I would like for some explanation of the so called primary operators (page 76). 
Firstly, what is the intuition behind those? Is there some physical entity that they represent?
The definition says that $O(z)$ is primary, if it has the OPE with the stress tensor $T(z)$ of the form:
$$  T(z)O(w) ~=~ \frac{h}{(z-w)^2}O(w) + \frac{\partial O(w)}{z-w}+\ldots$$  
At the same time, it says that this is just saying that the OPE terminates at the second order, so it would sound as if it is always the case that if OPE terminates at the second order, the OPE has this particular form. Is this the case? In particular, it would seem that if $O_1(z)$ is primary with $h_1$ and $O_2(z)$ is primary with $h_2$, then $(O_1+O_2)(z)$ has the pole of order at most $2$, but does not have OPE of this form (or am I getting it wrong?).

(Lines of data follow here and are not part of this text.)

r2SCAN with HSE06 band edges run on AgTaO₃ [R3̄c, No. 167], W substituting for Ta (remark: further charges may be stable) finished: number of unpaired electrons per defect of charge +1 = 0.00, number of unpaired electrons per defect of charge 0 = 1, number of unpaired electrons per defect of charge -2 = 3
r2SCAN with HSE06 band edges run on cubic Y2O3 [Ia-3], Y vacancy, site 8a at 0 0 0 finished: number of unpaired electrons per defect of charge -2 = 1, number of unpaired electrons per defect of charge -3 = 0.00
r2SCAN+rVV10 with HSE06 band edges run on In₂AsP [P4̄m2, No. 115], As self-interstitial finished: number of unpaired electrons per defect of charge +1 = 0.00, number of unpaired electrons per defect of charge 0 = 1
r2SCAN with HSE06 band edges run on Sr₂NbN₃ [C2/c, No. 15], Nb self-interstitial finished: number of unpaired electrons per defect of charge +5 = 0.00, number of unpaired electrons per defect of charge +3 = 0.00, number of unpaired electrons per defect of charge +2 = 1, number of unpaired electrons per defect of charge 0 = 1, number of unpaired electrons per defect of charge -1 = 0.00
r2SCAN with HSE06 band edges run on MoTeO₆ [R3̄, No. 148], N substituting for O finished: number of unpaired electrons per defect of charge +3 = 0.00, number of unpaired electrons per defect of charge +2 = 1, number of unpaired electrons per defect of charge +1 = 0.00, number of unpaired electrons per defect of charge -1 = 0.00
r2SCAN+rVV10 with HSE06 band edges run on BiSb3Te6 [R-3m], Te on Bi's site finished: number of unpaired electrons per defect of charge +1 = 0.00, number of unpaired electrons per defect of charge 0 = 1
r2SCAN with HSE06 band edges run on Ca₄MgSi₂N₆ [Fddd, No. 70], vacancy on the Si sublattice finished: number of unpaired electrons per defect of charge +2 = 0.00, number of unpaired electrons per defect of charge +1 = 1, number of unpaired electrons per defect of charge 0 = 0.00, number of unpaired electrons per defect of charge -1 = 1, number of unpaired electrons per defect of charge -2 = 0.00, number of unpaired electrons per defect of charge -3 = 1
r2SCAN with HSE06 band edges run on AlSnSbO6 [P-31c], Al on Sn's site (remark: further charges may be stable) finished: number of unpaired electrons per defect of charge 0 = 1, number of unpaired electrons per defect of charge -1 = 0.00
r2SCAN with HSE06 band edges run on LiSbF₆ [R3̄, No. 148], Li self-interstitial (remark: further charges may be stable) finished: number of unpaired electrons per defect of charge +1 = 0.00, number of unpaired electrons per defect of charge 0 = 1
r2SCAN+rVV10 with HSE06 band edges run on GaAlSb2 [I-42d], interstitial Sb finished: number of unpaired electrons per defect of charge +1 = 0.00, number of unpaired electrons per defect of charge 0 = 1, number of unpaired electrons per defect of charge -1 = 0.00
r2SCAN with HSE06 band edges run on WSb₂O₆ [P1̄, No. 2], W-on-Sb antisite, 2i position, fractional coordinates 0.38, 0.92, 0.33 (remark: further charges may be stable) finished: number of unpaired electrons per defect of charge +3 = 0.00, number of unpaired electrons per defect of charge +2 = 1
r2SCAN+rVV10 with HSE06 band edges run on 2H-WS₂, H substituting for S finished: number of unpaired electrons per defect of charge +1 = 0.00, number of unpaired electrons per defect of charge 0 = 1, number of unpaired electrons per defect of charge -1 = 0.00
r2SCAN with HSE06 band edges run on Na₂BeB₂O₅ [C2/c, No. 15], vanadium substituting for Na finished: number of unpaired electrons per defect of charge +3 = 1, number of unpaired electrons per defect of charge +2 = 2, number of unpaired electrons per defect of charge +1 = 3, number of unpaired electrons per defect of charge -2 = 4
r2SCAN with HSE06 band edges run on SiO₂ [C222₁, No. 20], Li interstitial (remark: further charges may be stable) finished: number of unpaired electrons per defect of charge +1 = 0.00, number of unpaired electrons per defect of charge 0 = 1
r2SCAN with HSE06 band edges run on Ba3Te2O9 [P63/mmc], K on Ba's site, site 4f at 1/3 2/3 0.56 (remark: further charges may be stable) finished: number of unpaired electrons per defect of charge 0 = 1, number of unpaired electrons per defect of charge -1 = 0.00
r2SCAN with HSE06 band edges run on SrSc₂F₈ [C2/m, No. 12], Sr-on-Sc antisite (remark: further charges may be stable) finished: number of unpaired electrons per defect of charge 0 = 1, number of unpaired electrons per defect of charge -1 = 0.00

 A: If you consider the $T(z)O(0)$ OPE, you want to write down all the singular terms. First, there may be singular terms that are more singular than $1/z^2$. If they're there, it means that $O(0)$ isn't a "tensor field". For example, $T(z)$ itself isn't a tensor field in CFTs with $c\neq 0$ because there is a $c/z^4$ term in the OPE.

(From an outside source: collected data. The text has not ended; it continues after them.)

Simulation summary

transition-state theory on CCSD(T)//PBE0-D3(BJ) run on gas-phase reaction MoF5 + NH3 → MoF4(NH2) + HF (remark: not checked against measurements; the reactants first form a complex; the barrier from the reactants' complex may be much higher) finished: log10 of the pseudo-first-order rate constant in s⁻¹ at 100 Pa of co-reactant and 200 °C = 2.7, log10 of the pseudo-first-order rate constant in s⁻¹ at 100 Pa of co-reactant and 300 °C = 2.6, log10 of the pseudo-first-order rate constant in s⁻¹ at 100 Pa of co-reactant and 400 °C = 2.5
transition-state theory on PBE0-D3(BJ) run on the gas-phase reaction ZrH4 + NH3 → ZrH3(NH2) + H2 (remark: not checked against measurements; the reactants first form a complex; the barrier from the reactants' complex may be much higher) finished: log10 of the pseudo-first-order rate constant in s⁻¹ at 100 Pa of co-reactant and 400 °C = 6.9
transition-state theory on ωB97M(2)//ωB97M-V run on the gas-phase reaction Ga(acac) + H2O → Ga(OH) + Hacac, acac: acetylacetonato (remark: not checked against measurements; the saddle lies below the separated products; the barrier from the reactants' complex may be much higher) finished: log10 of the pseudo-first-order rate constant in s⁻¹ at 100 Pa of co-reactant and 200 °C = 0.5, log10 of the pseudo-first-order rate constant in s⁻¹ at 100 Pa of co-reactant and 300 °C = 0.8, log10 of the pseudo-first-order rate constant in s⁻¹ at 100 Pa of co-reactant and 400 °C = 1.1
transition-state theory on ωB97M(2)//PBE0-D3(BJ) run on the gas-phase reaction BCl3 + H2S → BCl2(SH) + HCl (remark: not checked against measurements; the barrier from the reactants' complex may be much higher) finished: log10 of the pseudo-first-order rate constant in s⁻¹ at 100 Pa of co-reactant and 200 °C = -7.7, log10 of the pseudo-first-order rate constant in s⁻¹ at 100 Pa of co-reactant and 300 °C = -5.8, log10 of the pseudo-first-order rate constant in s⁻¹ at 100 Pa of co-reactant and 400 °C = -4.4
transition-state theory on CCSD(T)//PBE0-D3(BJ) run on gas-phase reaction OsCp2 + HF → OsCpF + CpH (remark: not checked against measurements; the saddle lies below the separated products; the barrier from the reactants' complex may be much higher) finished: log10 of the pseudo-first-order rate constant in s⁻¹ at 100 Pa of co-reactant and 200 °C = -19.0, log10 of the pseudo-first-order rate constant in s⁻¹ at 100 Pa of co-reactant and 300 °C = -15.0, log10 of the pseudo-first-order rate constant in s⁻¹ at 100 Pa of co-reactant and 400 °C = -12.1
transition-state theory on PBE0-D3(BJ) run on gas-phase reaction Ir(iPr-amd)(cod) + NH3 → Ir(NH2)(cod) + HiPr-amd, cod: 1,5-cyclooctadiene, iPr-amd: N,N'-diisopropylacetamidinato (remark: not checked against measurements; the saddle lies below the separated products; a species has a lower, rearranged form; the barrier from the reactants' complex may be much higher) finished: log10 of the pseudo-first-order rate constant in s⁻¹ at 100 Pa of co-reactant and 200 °C = -6.5, log10 of the pseudo-first-order rate constant in s⁻¹ at 100 Pa of co-reactant and 300 °C = -3.5, log10 of the pseudo-first-order rate constant in s⁻¹ at 100 Pa of co-reactant and 400 °C = -1.5
transition-state theory on r2SCAN-D4//PBE0-D3(BJ) run on gas-phase reaction Si(nPr)Cl3 + H2O → SiCl3(OH) + C3H8 (remark: not checked against measurements; the barrier from the reactants' complex may be much higher) finished: log10 of the pseudo-first-order rate constant in s⁻¹ at 100 Pa of co-reactant and 200 °C = -17.3, log10 of the pseudo-first-order rate constant in s⁻¹ at 100 Pa of co-reactant and 300 °C = -13.9, log10 of the pseudo-first-order rate constant in s⁻¹ at 100 Pa of co-reactant and 400 °C = -11.5
transition-state theory on ωB97M(2)//PBE0-D3(BJ) run on gas-phase reaction PMe3 + NH3 → PMe2(NH2) + CH4 (remark: not checked against measurements; the barrier from the reactants' complex may be much higher) finished: log10 of the pseudo-first-order rate constant in s⁻¹ at 100 Pa of co-reactant and 200 °C = -29.0, log10 of the pseudo-first-order rate constant in s⁻¹ at 100 Pa of co-reactant and 300 °C = -23.4, log10 of the pseudo-first-order rate constant in s⁻¹ at 100 Pa of co-reactant and 400 °C = -19.3
transition-state theory on r2SCAN-D4//ωB97M-V run on gas-phase reaction NbH5 + NH3 → NbH4(NH2) + H2 (remark: not checked against measurements; the reactants first form a complex; the barrier from the reactants' complex may be much higher; at the collision or kT/h limit) finished: log10 of the pseudo-first-order rate constant in s⁻¹ at 100 Pa of co-reactant and 200 °C = 7.0, log10 of the pseudo-first-order rate constant in s⁻¹ at 100 Pa of co-reactant and 300 °C = 7.0, log10 of the pseudo-first-order rate constant in s⁻¹ at 100 Pa of co-reactant and 400 °C = 6.9
transition-state theory on ωB97M(2)//PBE0-D3(BJ) run on gas-phase reaction MoO2Cl2 + SiH4 → MoO2HCl + SiH3Cl (remark: not checked against measurements) finished: log10 of the pseudo-first-order rate constant in s⁻¹ at 100 Pa of co-reactant and 200 °C = -9.2, log10 of the pseudo-first-order rate constant in s⁻¹ at 100 Pa of co-reactant and 300 °C = -7.1, log10 of the pseudo-first-order rate constant in s⁻¹ at 100 Pa of co-reactant and 400 °C = -5.6
transition-state theory on ωB97M(2)//PBE0-D3(BJ) run on gas-phase reaction SiMe2Cl2 + NH3 → SiMe2Cl(NH2) + HCl (remark: not checked against measurements; the barrier from the reactants' complex may be much higher) finished: log10 of the pseudo-first-order rate constant in s⁻¹ at 100 Pa of co-reactant and 200 °C = -2.8, log10 of the pseudo-first-order rate constant in s⁻¹ at 100 Pa of co-reactant and 300 °C = -2.0, log10 of the pseudo-first-order rate constant in s⁻¹ at 100 Pa of co-reactant and 400 °C = -1.4
transition-state theory on r2SCAN-D4//PBE0-D3(BJ) run on gas-phase reaction CrO2Cl2 + HF → CrO2FCl + HCl (remark: not checked against measurements; the barrier from the reactants' complex may be much higher) finished: log10 of the pseudo-first-order rate constant in s⁻¹ at 100 Pa of co-reactant and 200 °C = -3.5, log10 of the pseudo-first-order rate constant in s⁻¹ at 100 Pa of co-reactant and 300 °C = -2.4, log10 of the pseudo-first-order rate constant in s⁻¹ at 100 Pa of co-reactant and 400 °C = -1.6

However, even if $O(0)$ is a tensor field and the $1/z^2$ and $1/z$ are the only ones that appear in the OPE, it doesn't mean that $O(0)$ is a primary operator. Quite likely, it is not one. What the primary operator Ansatz requires that the term going like $1/z^2$ is a multiple of the original operator $O(0)$, the same one!
So the primary operator is an "eigenstate" of the stress-energy tensor, in a sense. Most general superpositions of primary operators won't be primary operators. If you translate the primary operator to a state in the Hilbert space by the state-operator correspondence, it will be an eigenstate of $L_0$ and the highest state vector (a vector in a representation of the Virasoro algebra with the minimum possible eigenvalue of $L_0$ among the vectors in the representation). The absence of $1/z^3$ and higher singularities is equivalent to the corresponding state's being annihilated by $L_n$ for positive values of $n$; and then there's the extra "eigenstate" condition under $L_0$, one that can be seen in the coefficient of the $1/z^2$ term of the OPE.
In some sense, it is unnatural to combine primary operators with different dimensions $h$ into superpositions: it violates the "dimensional analysis" because these operators have the units of ${\rm  mass}^h$.